Game Worlds, ACMI, Melbourne, installation view. Photo: author
Game Worlds: Playable Exhibition
Giles Fielke
When AI takes over all standardised work, the only value humans have left is to handle the poorly defined work.
– Jensen Huang, CEO Nvidia
Have you ever considered playing the first-person shooter game Doom (id Software/Bethesda Softworks) on a plastic trinket the size of a charm on your bracelet? Neither have I. That it figures as the apotheosis of ACMI’s Game Worlds: Playable Exhibition, the reduction of an already reductive cultural phenomenon (we are all “Doomguy” in “hellworld”), is remarkable given how obscurantist this homage to the classic PC-game really is. Created by a Wētā Workshop graphics engineer and Youtuber (@ancientjames) in 2023—thirty years after the game first appeared on boxy CRT monitors—the 3D-printed LEGO brick is essentially the size of a piece of popcorn. Why this is remarkable is perhaps best understood as a feat of integrated circuit miniaturisation. According to Moore’s Law, the number of transistors on microchips doubles every two years. This observation by the co-founder of Intel has held for more than half a century. Micro-computing has irrevocably changed the world. This is our tragedy.

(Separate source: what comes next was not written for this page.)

With r²SCAN, we obtain for an In3P2As(11-20) slab (P3m1, #156) (10.5 Å film) an EA of 4.01 eV. With PBEsol, we obtain for NbTe4 (P4/mcc, #124) a formation energy of -0.35 eV per atom. With PBE, we obtain for an InGaAsSb(11-20) slab (R3m, #160) (6.5 Å film) a VBM depth below vacuum of 4.76 eV. With PBE, we obtain for a rocksalt CsCl(110) slab (22.5 Å film) an average nearest-neighbour interatomic distance of 3.471 angstrom, a film thickness (nucleus to nucleus) of 19.81 angstrom and a min. internuclear distance of 3.406 angstrom. With LAK, we obtain for CdAlGaS4 (I-4, #82) an electron effective mass of 0.29 m_0. With PBEsol, we obtain for a Ca2N(11-20) slab (R-3m, #166) (5.3 Å film) a work function φ of 2.43 eV. Experiment gives Ca2N (R-3m) a work function of 2.6 eV (plane perpendicular to the anionic electron layer). Calculations on ordered InP0.5Sb0.5 (P3m1, #156) with MACE-MPA-0 (machine-learned potential) yield a formation energy of -0.13 eV per atom. With MACE-MPA-0 (machine-learned potential), we obtain for Mg2HfGeO6 (Cm, #8) (remark: doubtful: it relaxed to a cell whose proportions differ from the given one's by over 8%) a formation energy of -2.71 eV per atom. Calculations on a NaCl-type LaTe(110) slab (9.0 Å film) with rVV10 yield a work function φ of 3.10 eV. Calculations on CrZn2Te3 (Imm2, #44) with SevenNet-0 (machine-learned potential) yield a volume per atom of 29.9 Å³ per atom. Calculations on a Cs2SiF6(110) slab (Fm-3m, #225) (12.5 Å film) with PBEsol yield an average nearest-neighbour interatomic distance of 2.017 angstrom, a film thickness (nucleus to nucleus) of 11.64 angstrom and a min. internuclear distance of 1.700 angstrom. With PBEsol+D3, we obtain for Cd3Br4Cl2 (P-1, #2) an electron effective mass of 0.29 m_0.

Doom in a LEGO brick powered by Raspberry Pi Pico R2040 and OLED screen. Game Worlds, ACMI, Melbourne Photo: Matto Lucas
Underneath Federation Square, the Australian Centre for the Moving Image provisions cavernous gallery spaces where day-trippers might, every now and then, tumble into ground-breaking exhibitions. Where once you would have found surveys of the work of the South African theatre-art maverick William Kentridge (Five Themes, 2012) or could cogitate on the thematic relationship between Spanish director Victor Erice and the Iranian filmmaker Abbas Kiarostami (Correspondences, 2008), today the cool, inky blackness of the counter-white cube is taken up with Dungeons & Dragons hagiography, Doom gimmicks, SimCity 2000 (Electronic Arts, 1993), and other digital retromania like Neopets (World of Neopia, 1999). Curated by ACMI’s Bethan Johnson and Jini Maxwell (with thanks to consulting curator Marie Foulston), these are the kinds of cathartic exhibitions esteemed critics like Christopher Allen call “galloping absurdities.” Essentially this is because they are places to play (which art galleries have traditionally not been). At Game Worlds, you will find a kind of holiday destination for when it is too hot outside, an instant reversion to our basest desires (to kill? I’m thinking of Camus’s The Stranger). Most often this is now done on-screen—formerly it was in the theatre or in writing or song—a place to distantiate and regulate human emotions. Play is—in the sense given by Dutch theorist Johan Huizinga on the eve of the Second World War—the condition of possibility for civilisation, and society is a kind of game.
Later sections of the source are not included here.